**Document extract:**
▼

Disclosing referral arrangements to a derivatives party

18. (1) The written disclosure of the referral arrangement required by paragraph 16(c) [Permitted referral arrangements] must include all of the following:

(a) the name of each party to the referral arrangement referred to in paragraph 16(a) [Permitted referral arrangements];

(b) the purpose and material terms of the referral arrangement, including the nature of the services to be provided by each party;

(c) any conflicts of interest resulting from the relationship between the parties to the referral arrangement and from any other element of the referral arrangement;

(d) the method of calculating the referral fee and, to the extent possible, the amount of the fee;

(e) the category of registration of, or exemption from registration relied upon by, each derivatives firm and individual acting on behalf of the derivatives firm that is a party to the referral arrangement with a description of the activities that the derivatives firm and individual is authorized to engage in under that category or exemption and, giving consideration to the nature of the referral, the activities that the derivatives firm or individual is not permitted to engage in;

(f) any other information that a reasonable derivatives party would consider important in evaluating the referral arrangement.

▲

**Tasks to perform:**
A: Please list all the items, (a) to (f), that the written disclosure must include according to the extract on referral arrangements, keeping the full wording of each.
B: Answer these questions from the extract on referral arrangements, marking your answers the same way.
(i) Which paragraph requires the written disclosure of the referral arrangement?
(ii) What has to be disclosed, to the extent possible, along with the method of calculating the referral fee?
(iii) Item (f) covers other information that would be considered important by whom?

**Dataset records:**

▼

Relaxed structures: InGa3Sb2As2

In InGa3Sb2As2, every Ga atom was replaced by B or Al. Each began in the structure of InGa3Sb2As2, and the atoms and the lattice relaxed within its symmetry.

InGa3Sb2As2 (R3m), relaxed in LDA (VASP):
{"group": "R3m", "cell": {"a": 4.206, "c": 41.223}, "sites": [["As", "3a", 0, 0, 0.441], ["As", "3a", 0, 0, 0.9364], ["Ga", "3a", 0, 0, 0.2524], ["Ga", "3a", 0, 0, 0.4998], ["Ga", "3a", 0, 0, 0.9955], ["In", "3a", 0, 0, 0.7521], ["Sb", "3a", 0, 0, 0.1886], ["Sb", "3a", 0, 0, 0.6844]]}

InGa3Sb2As2 (R3m), relaxed in vdW-DF2 (VASP):
{"group": "R3m", "cell": {"a": 4.451, "c": 43.557}, "sites": [["As", "3a", 0, 0, 0.0633], ["As", "3a", 0, 0, 0.5591], ["Ga", "3a", 0, 0, 0.0043], ["Ga", "3a", 0, 0, 0.5002], ["Ga", "3a", 0, 0, 0.7479], ["In", "3a", 0, 0, 0.2479], ["Sb", "3a", 0, 0, 0.3156], ["Sb", "3a", 0, 0, 0.8117]]}

InGa3Sb2As2 (R3m), relaxed in r2SCAN+D3(BJ) (our DFT code):
{"group": "R3m", "cell": {"a": 4.233, "c": 41.502}, "sites": [["As", "3a", 0, 0, 0.0635], ["As", "3a", 0, 0, 0.559], ["Ga", "3a", 0, 0, 0.0045], ["Ga", "3a", 0, 0, 0.5002], ["Ga", "3a", 0, 0, 0.7478], ["In", "3a", 0, 0, 0.2479], ["Sb", "3a", 0, 0, 0.3157], ["Sb", "3a", 0, 0, 0.8115]]}

InGa3Sb2As2 (R3m), relaxed in HSEsol (our DFT code):
{"group": "R3m", "cell": {"a": 4.216, "c": 41.331}, "sites": [["As", "3a", 0, 0, 0.0635], ["As", "3a", 0, 0, 0.5591], ["Ga", "3a", 0, 0, 0.0044], ["Ga", "3a", 0, 0, 0.5003], ["Ga", "3a", 0, 0, 0.7478], ["In", "3a", 0, 0, 0.2479], ["Sb", "3a", 0, 0, 0.3155], ["Sb", "3a", 0, 0, 0.8115]]}

InGa3Sb2As2 (R3m), relaxed in WC (SIESTA):
{"group": "R3m", "cell": {"a": 4.275, "c": 41.883}, "sites": [["As", "3a", 0, 0, 0.0636], ["As", "3a", 0, 0, 0.5591], ["Ga", "3a", 0, 0, 0.0044], ["Ga", "3a", 0, 0, 0.5002], ["Ga", "3a", 0, 0, 0.7477], ["In", "3a", 0, 0, 0.248], ["Sb", "3a", 0, 0, 0.3156], ["Sb", "3a", 0, 0, 0.8114]]}

InB3Sb2As2 (R3m), relaxed in r2SCAN (our DFT code):
{"group": "R3m", "cell": {"a": 3.762, "c": 37.851}, "sites": [["As", "3a", 0, 0, 0.065], ["As", "3a", 0, 0, 0.5496], ["B", "3a", 0, 0, 0.0102], ["B", "3a", 0, 0, 0.495], ["B", "3a", 0, 0, 0.7485], ["In", "3a", 0, 0, 0.2495], ["Sb", "3a", 0, 0, 0.3237], ["Sb", "3a", 0, 0, 0.8087]]}

InB3Sb2As2 (R3m), relaxed in PBEsol (our DFT code):
{"group": "R3m", "cell": {"a": 3.722, "c": 37.836}, "sites": [["As", "3a", 0, 0, 0.4511], ["As", "3a", 0, 0, 0.9349], ["B", "3a", 0, 0, 0.2519], ["B", "3a", 0, 0, 0.5053], ["B", "3a", 0, 0, 0.9895], ["In", "3a", 0, 0, 0.7496], ["Sb", "3a", 0, 0, 0.1919], ["Sb", "3a", 0, 0, 0.6758]]}

InB3Sb2As2 (R3m), relaxed in LDA (VASP):
{"group": "R3m", "cell": {"a": 3.708, "c": 37.57}, "sites": [["As", "3a", 0, 0, 0.4508], ["As", "3a", 0, 0, 0.9349], ["B", "3a", 0, 0, 0.252], ["B", "3a", 0, 0, 0.5051], ["B", "3a", 0, 0, 0.9897], ["In", "3a", 0, 0, 0.7497], ["Sb", "3a", 0, 0, 0.1918], ["Sb", "3a", 0, 0, 0.676]]}

InB3Sb2As2 (R3m), relaxed in r2SCAN+D3(BJ) (our DFT code):
{"group": "R3m", "cell": {"a": 3.742, "c": 37.716}, "sites": [["As", "3a", 0, 0, 0.065], ["As", "3a", 0, 0, 0.5495], ["B", "3a", 0, 0, 0.0102], ["B", "3a", 0, 0, 0.4949], ["B", "3a", 0, 0, 0.7484], ["In", "3a", 0, 0, 0.2497], ["Sb", "3a", 0, 0, 0.3237], ["Sb", "3a", 0, 0, 0.8086]]}

InB3Sb2As2 (R3m), relaxed in HSE06 (our DFT code):
{"group": "R3m", "cell": {"a": 3.749, "c": 37.727}, "sites": [["As", "3a", 0, 0, 0.4504], ["As", "3a", 0, 0, 0.935], ["B", "3a", 0, 0, 0.2515], ["B", "3a", 0, 0, 0.5051], ["B", "3a", 0, 0, 0.9898], ["In", "3a", 0, 0, 0.7505], ["Sb", "3a", 0, 0, 0.1913], ["Sb", "3a", 0, 0, 0.6763]]}

InB3Sb2As2 (R3m), relaxed in HSEsol (our DFT code):
{"group": "R3m", "cell": {"a": 3.722, "c": 37.469}, "sites": [["As", "3a", 0, 0, 0.4503], ["As", "3a", 0, 0, 0.935], ["B", "3a", 0, 0, 0.2516], ["B", "3a", 0, 0, 0.5051], ["B", "3a", 0, 0, 0.9899], ["In", "3a", 0, 0, 0.7504], ["Sb", "3a", 0, 0, 0.1913], ["Sb", "3a", 0, 0, 0.6764]]}

InB3Sb2As2 (R3m), relaxed in WC (SIESTA):
{"group": "R3m", "cell": {"a": 3.772, "c": 38.02}, "sites": [["As", "3a", 0, 0, 0.0651], ["As", "3a", 0, 0, 0.5494], ["B", "3a", 0, 0, 0.0101], ["B", "3a", 0, 0, 0.4948], ["B", "3a", 0, 0, 0.7483], ["In", "3a", 0, 0, 0.2499], ["Sb", "3a", 0, 0, 0.3238], ["Sb", "3a", 0, 0, 0.8085]]}

InAl3Sb2As2 (R3m), relaxed in r2SCAN (our DFT code):
{"group": "R3m", "cell": {"a": 4.268, "c": 41.802}, "sites": [["Al", "3a", 0, 0, 0.0045], ["Al", "3a", 0, 0, 0.5005], ["Al", "3a", 0, 0, 0.7476], ["As", "3a", 0, 0, 0.0636], ["As", "3a", 0, 0, 0.5592], ["In", "3a", 0, 0, 0.2478], ["Sb", "3a", 0, 0, 0.3154], ["Sb", "3a", 0, 0, 0.8114]]}

InAl3Sb2As2 (R3m), relaxed in PBEsol (our DFT code):
{"group": "R3m", "cell": {"a": 4.257, "c": 41.67}, "sites": [["Al", "3a", 0, 0, 0.0045], ["Al", "3a", 0, 0, 0.5005], ["Al", "3a", 0, 0, 0.7475], ["As", "3a", 0, 0, 0.0637], ["As", "3a", 0, 0, 0.5593], ["In", "3a", 0, 0, 0.2479], ["Sb", "3a", 0, 0, 0.3153], ["Sb", "3a", 0, 0, 0.8113]]}

InAl3Sb2As2 (R3m), relaxed in LDA (VASP):
{"group": "R3m", "cell": {"a": 4.233, "c": 41.432}, "sites": [["Al", "3a", 0, 0, 0.0044], ["Al", "3a", 0, 0, 0.5007], ["Al", "3a", 0, 0, 0.7474], ["As", "3a", 0, 0, 0.0636], ["As", "3a", 0, 0, 0.5595], ["In", "3a", 0, 0, 0.2479], ["Sb", "3a", 0, 0, 0.3151], ["Sb", "3a", 0, 0, 0.8114]]}

InAl3Sb2As2 (R3m), relaxed in vdW-DF2 (VASP):
{"group": "R3m", "cell": {"a": 4.412, "c": 43.167}, "sites": [["Al", "3a", 0, 0, 0.0046], ["Al", "3a", 0, 0, 0.5001], ["Al", "3a", 0, 0, 0.7478], ["As", "3a", 0, 0, 0.0635], ["As", "3a", 0, 0, 0.5585], ["In", "3a", 0, 0, 0.248], ["Sb", "3a", 0, 0, 0.316], ["Sb", "3a", 0, 0, 0.8115]]}

InAl3Sb2As2 (R3m), relaxed in r2SCAN+D3(BJ) (our DFT code):
{"group": "R3m", "cell": {"a": 4.247, "c": 41.609}, "sites": [["Al", "3a", 0, 0, 0.0046], ["Al", "3a", 0, 0, 0.5005], ["Al", "3a", 0, 0, 0.7475], ["As", "3a", 0, 0, 0.0637], ["As", "3a", 0, 0, 0.5592], ["In", "3a", 0, 0, 0.2479], ["Sb", "3a", 0, 0, 0.3154], ["Sb", "3a", 0, 0, 0.8113]]}

InAl3Sb2As2 (R3m), relaxed in HSE06 (our DFT code):
{"group": "R3m", "cell": {"a": 4.266, "c": 41.773}, "sites": [["Al", "3a", 0, 0, 0.0045], ["Al", "3a", 0, 0, 0.5005], ["Al", "3a", 0, 0, 0.7476], ["As", "3a", 0, 0, 0.0636], ["As", "3a", 0, 0, 0.5592], ["In", "3a", 0, 0, 0.2478], ["Sb", "3a", 0, 0, 0.3154], ["Sb", "3a", 0, 0, 0.8114]]}

InAl3Sb2As2 (R3m), relaxed in HSEsol (our DFT code):
{"group": "R3m", "cell": {"a": 4.234, "c": 41.46}, "sites": [["Al", "3a", 0, 0, 0.0044], ["Al", "3a", 0, 0, 0.5006], ["Al", "3a", 0, 0, 0.7475], ["As", "3a", 0, 0, 0.0636], ["As", "3a", 0, 0, 0.5594], ["In", "3a", 0, 0, 0.2479], ["Sb", "3a", 0, 0, 0.3152], ["Sb", "3a", 0, 0, 0.8114]]}

InAl3Sb2As2 (R3m), relaxed in WC (SIESTA):
{"group": "R3m", "cell": {"a": 4.284, "c": 41.942}, "sites": [["Al", "3a", 0, 0, 0.2525], ["Al", "3a", 0, 0, 0.4996], ["Al", "3a", 0, 0, 0.9956], ["As", "3a", 0, 0, 0.4407], ["As", "3a", 0, 0, 0.9363], ["In", "3a", 0, 0, 0.752], ["Sb", "3a", 0, 0, 0.1887], ["Sb", "3a", 0, 0, 0.6847]]}

InAl3Sb2As2 (R3m), held on the lattice of InGa3Sb2As2, relaxed in r2SCAN (our DFT code):
{"group": "R3m", "cell": {"a": 4.255, "c": 41.709}, "sites": [["Al", "3a", 0, 0, 0.0046], ["Al", "3a", 0, 0, 0.5005], ["Al", "3a", 0, 0, 0.7475], ["As", "3a", 0, 0, 0.0636], ["As", "3a", 0, 0, 0.5591], ["In", "3a", 0, 0, 0.2479], ["Sb", "3a", 0, 0, 0.3154], ["Sb", "3a", 0, 0, 0.8113]]}

InAl3Sb2As2 (R3m), held on the lattice of InGa3Sb2As2, relaxed in PBEsol (our DFT code):
{"group": "R3m", "cell": {"a": 4.242, "c": 41.57}, "sites": [["Al", "3a", 0, 0, 0.0045], ["Al", "3a", 0, 0, 0.5005], ["Al", "3a", 0, 0, 0.7474], ["As", "3a", 0, 0, 0.0637], ["As", "3a", 0, 0, 0.5593], ["In", "3a", 0, 0, 0.2479], ["Sb", "3a", 0, 0, 0.3153], ["Sb", "3a", 0, 0, 0.8113]]}

InAl3Sb2As2 (R3m), held on the lattice of InGa3Sb2As2, relaxed in LDA (VASP):
{"group": "R3m", "cell": {"a": 4.206, "c": 41.226}, "sites": [["Al", "3a", 0, 0, 0.2526], ["Al", "3a", 0, 0, 0.4993], ["Al", "3a", 0, 0, 0.9955], ["As", "3a", 0, 0, 0.4405], ["As", "3a", 0, 0, 0.9363], ["In", "3a", 0, 0, 0.7521], ["Sb", "3a", 0, 0, 0.1887], ["Sb", "3a", 0, 0, 0.6849]]}

InAl3Sb2As2 (R3m), held on the lattice of InGa3Sb2As2, relaxed in r2SCAN+D3(BJ) (our DFT code):
{"group": "R3m", "cell": {"a": 4.233, "c": 41.503}, "sites": [["Al", "3a", 0, 0, 0.0046], ["Al", "3a", 0, 0, 0.5005], ["Al", "3a", 0, 0, 0.7475], ["As", "3a", 0, 0, 0.0637], ["As", "3a", 0, 0, 0.5591], ["In", "3a", 0, 0, 0.2479], ["Sb", "3a", 0, 0, 0.3154], ["Sb", "3a", 0, 0, 0.8112]]}

InAl3Sb2As2 (R3m), held on the lattice of InGa3Sb2As2, relaxed in HSE06 (our DFT code):
{"group": "R3m", "cell": {"a": 4.259, "c": 41.747}, "sites": [["Al", "3a", 0, 0, 0.2524], ["Al", "3a", 0, 0, 0.4995], ["Al", "3a", 0, 0, 0.9955], ["As", "3a", 0, 0, 0.4408], ["As", "3a", 0, 0, 0.9364], ["In", "3a", 0, 0, 0.7521], ["Sb", "3a", 0, 0, 0.1887], ["Sb", "3a", 0, 0, 0.6846]]}

InAl3Sb2As2 (R3m), held on the lattice of InGa3Sb2As2, relaxed in HSEsol (our DFT code):
{"group": "R3m", "cell": {"a": 4.216, "c": 41.334}, "sites": [["Al", "3a", 0, 0, 0.0045], ["Al", "3a", 0, 0, 0.5006], ["Al", "3a", 0, 0, 0.7475], ["As", "3a", 0, 0, 0.0637], ["As", "3a", 0, 0, 0.5594], ["In", "3a", 0, 0, 0.2479], ["Sb", "3a", 0, 0, 0.3152], ["Sb", "3a", 0, 0, 0.8113]]}

InAl3Sb2As2 (R3m), held on the lattice of InGa3Sb2As2, relaxed in WC (SIESTA):
{"group": "R3m", "cell": {"a": 4.275, "c": 41.883}, "sites": [["Al", "3a", 0, 0, 0.2525], ["Al", "3a", 0, 0, 0.4996], ["Al", "3a", 0, 0, 0.9956], ["As", "3a", 0, 0, 0.4407], ["As", "3a", 0, 0, 0.9363], ["In", "3a", 0, 0, 0.752], ["Sb", "3a", 0, 0, 0.1887], ["Sb", "3a", 0, 0, 0.6847]]}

▲

**Responses:**
A:
(a) the name of each party to the referral arrangement referred to in paragraph 16(a) [Permitted referral arrangements];
(b) the purpose and material terms of the referral arrangement, including the nature of the services to be provided by each party;
(c) any conflicts of interest resulting from the relationship between the parties to the referral arrangement and from any other element of the referral arrangement;
(d) the method of calculating the referral fee and, to the extent possible, the amount of the fee;
(e) the category of registration of, or exemption from registration relied upon by, each derivatives firm and individual acting on behalf of the derivatives firm that is a party to the referral arrangement with a description of the activities that the derivatives firm and individual is authorized to engage in under that category or exemption and, giving consideration to the nature of the referral, the activities that the derivatives firm or individual is not permitted to engage in;
(f) any other information that a reasonable derivatives party would consider important in evaluating the referral arrangement.

B:
(i) Paragraph 16(c) [Permitted referral arrangements]
(ii) The amount of the fee
(iii) A reasonable derivatives party